Specializing to the case where R_{1} ⊆ R′_{2}, and R_{12} = {R_{1} ∪ R_{2}}”, it is clear from the above that for any normal product state ω of R_{12} and for A ∈ R_{1}, ω^{A} is again a normal product state. The same is true if ω is a convex combination of normal product states, or the weak-∗ limit of such combinations. Summarizing the results of this discussion in the following lemma:

Lemma: For any separable state ω of R_{12} and any A ∈ R_{1}, ω^{A} is again separable.

Proposition: Let R_{1},R_{2} be nonabelian von Neumann algebras such that R_{1} ⊆ R′_{2}. If x is cyclic for R_{1}, then ω_{x} is nonseparable across R_{12}.

Proof: There is a normal state ρ of R_{12} such that β(ρ) = √2. But since all normal states are in the (norm) closed convex hull of vector states, and since β is norm continuous and convex, there is a vector v ∈ S such that β(v) > 1. By the continuity of β (on S), there is an open neighborhood O of v in S such that β(y) > 1 ∀ y∈O. Since x is cyclic for R_{1},there is an A ∈ R_{1} such that Ax ∈ O. Thus, β(Ax) > 1 which entails that ω_{Ax} = (ω_{x})^{A} is a nonseparable state for R_{12}. This, by the preceding lemma, entails that ω_{x} is nonseparable.

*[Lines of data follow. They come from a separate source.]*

Relaxed structures: LiAg2

Films of LiAg2 with (0001) faces were cut to different thicknesses. Each has the bulk's composition, and bare surfaces. Indices refer to the conventional cell of the ordered crystal (P-3m1). On the cubic axes of the simpler crystal in which Li and Ag aren't told apart, (0001) is of the type {111}. The in-plane lattice was held at the bulk's, and all atoms relaxed.

The (0001) surface of LiAg2 (P-3m1), 6.9 Å film, relaxed in PBE (Quantum ESPRESSO):
3
Lattice="2.926 0 0 -1.463 2.534 0 0 0 17.4159" pbc="T T F"
Ag 0 1.689 6.561
Li 0 0 8.708
Ag 1.463 0.845 10.855

The (0001) surface of LiAg2 (P-3m1), 20.6 Å film, relaxed in PBE (Quantum ESPRESSO):
9
Lattice="2.926 0 0 -1.463 2.534 0 0 0 31.1479" pbc="T T F"
Ag 0 1.689 6.553
Li 0 0 8.715
Ag 1.463 0.845 10.9
Ag 0 1.689 13.358
Li 0 0 15.574
Ag 1.463 0.845 17.789
Ag 0 1.689 20.248
Li 0 0 22.433
Ag 1.463 0.845 24.595
Relaxed structures: NaLa2TaO6

A uniaxial stress strained NaLa2TaO6 along [100]. Positive strain is tensile. The atoms and the rest of the lattice relaxed, so that the only stress is the imposed one.

NaLa2TaO6 (P21/c), +1% uniaxial strain along [100], relaxed in r2SCAN:
{"group": "P2_1/c", "cell": {"a": 5.749, "b": 5.952, "c": 9.896, "beta": 124.66}, "sites": [["La", "4e", 0.2304, 0.5571, 0.2453], ["Na", "2a", 0, 0, 0], ["O", "4e", 0.1652, 0.6758, 0.9483], ["O", "4e", 0.2624, 0.2219, 0.9309], ["O", "4e", 0.3888, 0.5518, 0.7716], ["Ta", "2d", 0.5, 0, 0.5]]}

NaLa2TaO6 (P21/c), +1% uniaxial strain along [100], relaxed in PBEsol:
{"group": "P2_1/c", "cell": {"a": 5.714, "b": 5.934, "c": 9.837, "beta": 124.48}, "sites": [["La", "4e", 0.227, 0.5588, 0.2441], ["Na", "2a", 0, 0, 0], ["O", "4e", 0.1637, 0.6766, 0.9475], ["O", "4e", 0.2573, 0.2231, 0.9264], ["O", "4e", 0.3944, 0.556, 0.7722], ["Ta", "2d", 0.5, 0, 0.5]]}

NaLa2TaO6 (P21/c), +2% uniaxial strain along [100], relaxed in r2SCAN:
{"group": "P2_1/c", "cell": {"a": 5.806, "b": 5.931, "c": 9.91, "beta": 124.99}, "sites": [["La", "4e", 0.2318, 0.5558, 0.2452], ["Na", "2a", 0, 0, 0], ["O", "4e", 0.1667, 0.6759, 0.9476], ["O", "4e", 0.264, 0.2208, 0.9316], ["O", "4e", 0.3889, 0.5513, 0.7713], ["Ta", "2d", 0.5, 0, 0.5]]}

NaLa2TaO6 (P21/c), +2% uniaxial strain along [100], relaxed in PBEsol:
{"group": "P2_1/c", "cell": {"a": 5.77, "b": 5.912, "c": 9.851, "beta": 124.81}, "sites": [["La", "4e", 0.2281, 0.5576, 0.2439], ["Na", "2a", 0, 0, 0], ["O", "4e", 0.1653, 0.6769, 0.9467], ["O", "4e", 0.2583, 0.2222, 0.9269], ["O", "4e", 0.3948, 0.5555, 0.772], ["Ta", "2d", 0.5, 0, 0.5]]}

NaLa2TaO6 (P21/c), +3% uniaxial strain along [100], relaxed in r2SCAN:
{"group": "P2_1/c", "cell": {"a": 5.863, "b": 5.911, "c": 9.925, "beta": 125.34}, "sites": [["La", "4e", 0.2337, 0.5544, 0.2453], ["Na", "2a", 0, 0, 0], ["O", "4e", 0.1678, 0.6756, 0.9469], ["O", "4e", 0.2666, 0.2192, 0.9328], ["O", "4e", 0.3884, 0.5505, 0.7708], ["Ta", "2d", 0.5, 0, 0.5]]}

NaLa2TaO6 (P21/c), +3% uniaxial strain along [100], relaxed in PBEsol:
{"group": "P2_1/c", "cell": {"a": 5.827, "b": 5.893, "c": 9.864, "beta": 125.17}, "sites": [["La", "4e", 0.2299, 0.5562, 0.244], ["Na", "2a", 0, 0, 0], ["O", "4e", 0.1666, 0.6768, 0.946], ["O", "4e", 0.2606, 0.2208, 0.9279], ["O", "4e", 0.3944, 0.5549, 0.7715], ["Ta", "2d", 0.5, 0, 0.5]]}

NaLa2TaO6 (P21/c), +3% uniaxial strain along [100], other dimensions held, relaxed in r2SCAN:
{"group": "P2_1/c", "cell": {"a": 5.863, "b": 5.974, "c": 9.978, "beta": 125.11}, "sites": [["La", "4e", 0.2316, 0.5555, 0.2446], ["Na", "2a", 0, 0, 0], ["O", "4e", 0.1676, 0.6735, 0.9475], ["O", "4e", 0.265, 0.2219, 0.9292], ["O", "4e", 0.3927, 0.5549, 0.773], ["Ta", "2d", 0.5, 0, 0.5]]}

NaLa2TaO6 (P21/c), +3% uniaxial strain along [100], other dimensions held, relaxed in PBEsol:
{"group": "P2_1/c", "cell": {"a": 5.827, "b": 5.957, "c": 9.917, "beta": 124.93}, "sites": [["La", "4e", 0.2275, 0.557, 0.2431], ["Na", "2a", 0, 0, 0], ["O", "4e", 0.1667, 0.6748, 0.9469], ["O", "4e", 0.2583, 0.2239, 0.9239], ["O", "4e", 0.399, 0.5596, 0.7739], ["Ta", "2d", 0.5, 0, 0.5]]}

Relaxed structures: Y2Sc6O

In Y2Sc6O, one O atom in 4 was replaced by B, N or F. All runs used one cell of 36 atoms, in which the atoms and the lattice relaxed.

B substituting for O in Y2Sc6O (Fm-3m), 1 in 4, relaxed in r2SCAN:
{"group": "Pm-3m", "cell": {"a": 9.498}, "sites": [["B", "1a", 0, 0, 0], ["O", "3c", 0, 0.5, 0.5], ["Sc", "6e", 0, 0, 0.2561], ["Sc", "6f", 0.2388, 0.5, 0.5], ["Sc", "12h", 0, 0.2649, 0.5], ["Y", "8g", 0.2454, 0.2454, 0.2454]]}

B substituting for O in Y2Sc6O (Fm-3m), 1 in 4, relaxed in PBEsol:
{"group": "Pm-3m", "cell": {"a": 9.329}, "sites": [["B", "1a", 0, 0, 0], ["O", "3c", 0, 0.5, 0.5], ["Sc", "6e", 0, 0, 0.2569], ["Sc", "6f", 0.2406, 0.5, 0.5], ["Sc", "12h", 0, 0.2632, 0.5], ["Y", "8g", 0.2459, 0.2459, 0.2459]]}

N substituting for O in Y2Sc6O (Fm-3m), 1 in 4, relaxed in r2SCAN:
{"group": "Pm-3m", "cell": {"a": 9.488}, "sites": [["N", "1a", 0, 0, 0], ["O", "3c", 0, 0.5, 0.5], ["Sc", "6e", 0, 0, 0.2357], ["Sc", "6f", 0.2372, 0.5, 0.5], ["Sc", "12h", 0, 0.2631, 0.5], ["Y", "8g", 0.2514, 0.2514, 0.2514]]}

N substituting for O in Y2Sc6O (Fm-3m), 1 in 4, relaxed in PBEsol:
{"group": "Pm-3m", "cell": {"a": 9.314}, "sites": [["N", "1a", 0, 0, 0], ["O", "3c", 0, 0.5, 0.5], ["Sc", "6e", 0, 0, 0.2377], ["Sc", "6f", 0.2395, 0.5, 0.5], ["Sc", "12h", 0, 0.2614, 0.5], ["Y", "8g", 0.2513, 0.2513, 0.2513]]}

F substituting for O in Y2Sc6O (Fm-3m), 1 in 4, relaxed in r2SCAN:
{"group": "Pm-3m", "cell": {"a": 9.481}, "sites": [["F", "1a", 0, 0, 0], ["O", "3c", 0, 0.5, 0.5], ["Sc", "6e", 0, 0, 0.2505], ["Sc", "6f", 0.2387, 0.5, 0.5], ["Sc", "12h", 0, 0.2631, 0.5], ["Y", "8g", 0.2479, 0.2479, 0.2479]]}

F substituting for O in Y2Sc6O (Fm-3m), 1 in 4, relaxed in PBEsol:
{"group": "Pm-3m", "cell": {"a": 9.309}, "sites": [["F", "1a", 0, 0, 0], ["O", "3c", 0, 0.5, 0.5], ["Sc", "6e", 0, 0, 0.2519], ["Sc", "6f", 0.2396, 0.5, 0.5], ["Sc", "12h", 0, 0.2609, 0.5], ["Y", "8g", 0.2482, 0.2482, 0.2482]]}

Relaxed structures: YSc2N3

In YSc2N3, one Y atom in 4 was replaced by Mg, Ti or Pb. All runs used one cell of 24 atoms, in which the atoms and the lattice relaxed.

Mg substituting for Y in YSc2N3 (Pmmm), 1 in 4, relaxed in PBEsol (Quantum ESPRESSO):
24
Lattice="-3.2275 4.5786 0 -3.2275 -4.5786 0 3.2275 0 9.7032" pbc="T T T"
Y -1.614 -2.289 1.638
N -4.841 -0.003 1.646
N -1.614 0.003 1.646
Y -1.614 2.289 1.606
N -3.231 -2.289 3.345
Sc -3.227 0 3.295
Sc 0 0 3.295
N -3.224 2.289 3.345
Sc -1.614 -2.289 4.908
N -1.614 -0.005 4.862
N 1.614 0.005 4.862
Sc -1.614 2.289 4.868
N -0.007 -2.289 6.366
N 0.007 2.289 6.366
Sc -3.227 0 6.456
Sc 0 0 6.456
Y -1.614 2.289 8.036
Mg -1.614 -2.289 8.055
N -1.614 -0.025 8.067
N 1.614 0.025 8.067
Sc -3.227 0 9.646
Sc 0 0 9.646
N -0.003 -2.289 9.685
N 0.003 2.289 9.685

Ti substituting for Y in YSc2N3 (Pmmm), 1 in 4, relaxed in PBEsol (Quantum ESPRESSO):
24
Lattice="-3.2095 4.552 0 -3.2095 -4.552 0 3.2095 0 9.6373" pbc="T T T"
Y -1.605 -2.276 1.628
N -4.814 0.009 1.594
N -1.605 -0.009 1.594
Y -1.605 2.276 1.622
N -3.209 -2.276 3.327
Sc -3.209 0 3.274
Sc 0 0 3.274
N -3.21 2.276 3.327
N -1.605 0.016 4.841
Sc -1.605 2.276 4.829
N -1.605 4.536 4.841
Sc -1.605 -2.276 4.863
N -0.091 -2.276 6.435
Sc -3.209 0 6.407
Sc 0 0 6.407
N 0.091 2.276 6.435
Ti -1.605 -2.276 8.005
N -1.605 -0.114 8.009
N 1.605 0.114 8.009
Y -1.605 2.276 7.979
N -0.092 -2.276 9.512
N 0.092 2.276 9.512
Sc -3.209 0 9.6
Sc 0 0 9.6

Pb substituting for Y in YSc2N3 (Pmmm), 1 in 4, relaxed in PBEsol (Quantum ESPRESSO):
24
Lattice="-3.2466 4.5993 0 -3.2466 -4.5993 0 3.2466 0 9.7959" pbc="T T T"
N -3.232 -2.3 0.004
Sc -3.247 0 0.039
Sc 0 0 0.039
N -3.261 2.3 0.004
N -4.87 -0.002 1.62
N -1.623 0.002 1.62
Y -1.623 -2.3 1.689
Y -1.623 2.3 1.693
Sc -3.247 0 3.326
Sc 0 0 3.326
N -3.247 -2.3 3.377
N -3.247 2.3 3.377
Sc -1.623 -2.3 4.891
N -1.623 -0.001 4.906
N 1.623 0.001 4.906
Sc -1.623 2.3 4.885
N 0.004 -2.3 6.414
Sc -3.247 0 6.448
Sc 0 0 6.448
N -0.004 2.3 6.414
Pb -1.623 -2.3 8.139
N -1.623 0.002 8.137
N 1.623 -0.002 8.137
Y -1.623 2.3 8.117

Relaxed structures: Ca3WO6

A uniaxial stress strained Ca3WO6 along [100]. Positive strain is tensile. The atoms and the rest of the lattice relaxed, so that the only stress is the imposed one.

Ca3WO6 (P21/c), relaxed in r2SCAN (VASP):
{"group": "P2_1/c", "cell": {"a": 5.545, "b": 5.834, "c": 9.719, "beta": 124.48}, "sites": [["Ca", "2a", 0, 0, 0], ["Ca", "4e", 0.2264, 0.559, 0.2433], ["O", "4e", 0.1659, 0.6757, 0.9496], ["O", "4e", 0.2606, 0.2251, 0.9279], ["O", "4e", 0.391, 0.5545, 0.7752], ["W", "2d", 0.5, 0, 0.5]]}

Ca3WO6 (P21/c), relaxed in PBEsol (VASP):
{"group": "P2_1/c", "cell": {"a": 5.511, "b": 5.806, "c": 9.669, "beta": 124.45}, "sites": [["Ca", "2a", 0, 0, 0], ["Ca", "4e", 0.2255, 0.5588, 0.2425], ["O", "4e", 0.1638, 0.6761, 0.9492], ["O", "4e", 0.2586, 0.2242, 0.9264], ["O", "4e", 0.3918, 0.5559, 0.7745], ["W", "2d", 0.5, 0, 0.5]]}

Ca3WO6 (P21/c), -1.2% uniaxial strain along [100], relaxed in r2SCAN (VASP):
{"group": "P2_1/c", "cell": {"a": 5.478, "b": 5.857, "c": 9.701, "beta": 124.08}, "sites": [["Ca", "2a", 0, 0, 0], ["Ca", "4e", 0.2249, 0.561, 0.243], ["O", "4e", 0.163, 0.6743, 0.9502], ["O", "4e", 0.2609, 0.2252, 0.9275], ["O", "4e", 0.3908, 0.555, 0.7754], ["W", "2d", 0.5, 0, 0.5]]}

Ca3WO6 (P21/c), -1.2% uniaxial strain along [100], relaxed in PBEsol (VASP):
{"group": "P2_1/c", "cell": {"a": 5.445, "b": 5.829, "c": 9.652, "beta": 124.05}, "sites": [["Ca", "2a", 0, 0, 0], ["Ca", "4e", 0.2241, 0.5607, 0.2421], ["O", "4e", 0.161, 0.6746, 0.95], ["O", "4e", 0.2589, 0.2244, 0.9259], ["O", "4e", 0.3915, 0.5565, 0.7747], ["W", "2d", 0.5, 0, 0.5]]}

Ca3WO6 (P21/c), +1.2% uniaxial strain along [100], relaxed in r2SCAN (VASP):
{"group": "P2_1/c", "cell": {"a": 5.611, "b": 5.81, "c": 9.741, "beta": 124.88}, "sites": [["Ca", "2a", 0, 0, 0], ["Ca", "4e", 0.2281, 0.5571, 0.244], ["O", "4e", 0.1684, 0.6771, 0.9487], ["O", "4e", 0.2609, 0.2247, 0.9287], ["O", "4e", 0.3911, 0.5535, 0.7749], ["W", "2d", 0.5, 0, 0.5]]}

Ca3WO6 (P21/c), +1.2% uniaxial strain along [100], relaxed in PBEsol (VASP):
{"group": "P2_1/c", "cell": {"a": 5.577, "b": 5.781, "c": 9.692, "beta": 124.86}, "sites": [["Ca", "2a", 0, 0, 0], ["Ca", "4e", 0.2271, 0.5569, 0.2432], ["O", "4e", 0.1664, 0.6775, 0.9482], ["O", "4e", 0.2587, 0.2239, 0.9271], ["O", "4e", 0.392, 0.555, 0.7743], ["W", "2d", 0.5, 0, 0.5]]}

Ca3WO6 (P21/c), +2.4% uniaxial strain along [100], relaxed in r2SCAN (VASP):
{"group": "P2_1/c", "cell": {"a": 5.678, "b": 5.786, "c": 9.767, "beta": 125.28}, "sites": [["Ca", "2a", 0, 0, 0], ["Ca", "4e", 0.2302, 0.5552, 0.2449], ["O", "4e", 0.1706, 0.6783, 0.9476], ["O", "4e", 0.2618, 0.2241, 0.9298], ["O", "4e", 0.3908, 0.5523, 0.7746], ["W", "2d", 0.5, 0, 0.5]]}

Ca3WO6 (P21/c), +2.4% uniaxial strain along [100], relaxed in PBEsol (VASP):
{"group": "P2_1/c", "cell": {"a": 5.643, "b": 5.756, "c": 9.72, "beta": 125.28}, "sites": [["Ca", "2a", 0, 0, 0], ["Ca", "4e", 0.2292, 0.555, 0.2444], ["O", "4e", 0.1686, 0.679, 0.947], ["O", "4e", 0.2594, 0.2232, 0.9281], ["O", "4e", 0.3919, 0.5537, 0.774], ["W", "2d", 0.5, 0, 0.5]]}

Ca3WO6 (P21/c), +2.4% uniaxial strain along [100], other dimensions held, relaxed in r2SCAN (VASP):
{"group": "P2_1/c", "cell": {"a": 5.678, "b": 5.834, "c": 9.795, "beta": 125.11}, "sites": [["Ca", "2a", 0, 0, 0], ["Ca", "4e", 0.2291, 0.5553, 0.2439], ["O", "4e", 0.1715, 0.6772, 0.9492], ["O", "4e", 0.2614, 0.2259, 0.9291], ["O", "4e", 0.3904, 0.5536, 0.7752], ["W", "2d", 0.5, 0, 0.5]]}

Ca3WO6 (P21/c), +2.4% uniaxial strain along [100], other dimensions held, relaxed in PBEsol (VASP):
{"group": "P2_1/c", "cell": {"a": 5.643, "b": 5.806, "c": 9.744, "beta": 125.09}, "sites": [["Ca", "2a", 0, 0, 0], ["Ca", "4e", 0.228, 0.555, 0.243], ["O", "4e", 0.1696, 0.6778, 0.9489], ["O", "4e", 0.2589, 0.2251, 0.9272], ["O", "4e", 0.3914, 0.5553, 0.7746], ["W", "2d", 0.5, 0, 0.5]]}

Note that if R_{1} has at least one cyclic vector x ∈ S, then R_{1} has a dense set of cyclic vectors in S. Since each of the corresponding vector states is nonseparable across R_{12}, Proposition shows that if R_{1} has a cyclic vector, then the (open) set of vectors inducing nonseparable states across R_{12} is dense in S. On the other hand, since the existence of a cyclic vector for R_{1} is not invariant under isomorphisms of R_{12}, Proposition does not entail that if R_{1} has a cyclic vector, then there is a norm dense set of nonseparable states in the entire normal state space of R_{12}. Indeed, if we let R_{1} = B(C^{2}) ⊗ I, R_{2} = I ⊗ B(C^{2}), then any entangled state vector is cyclic for R_{1}; but, the set of nonseparable states of B(C^{2}) ⊗ B(C^{2}) is not norm dense. However, if in addition to R_{1} or R_{2} having a cyclic vector, R_{12} has a separating vector (as is often the case in quantum field theory), then all normal states of R_{12} are vector states, and it follows that the nonseparable states will be norm dense in the entire normal state space of R_{12}.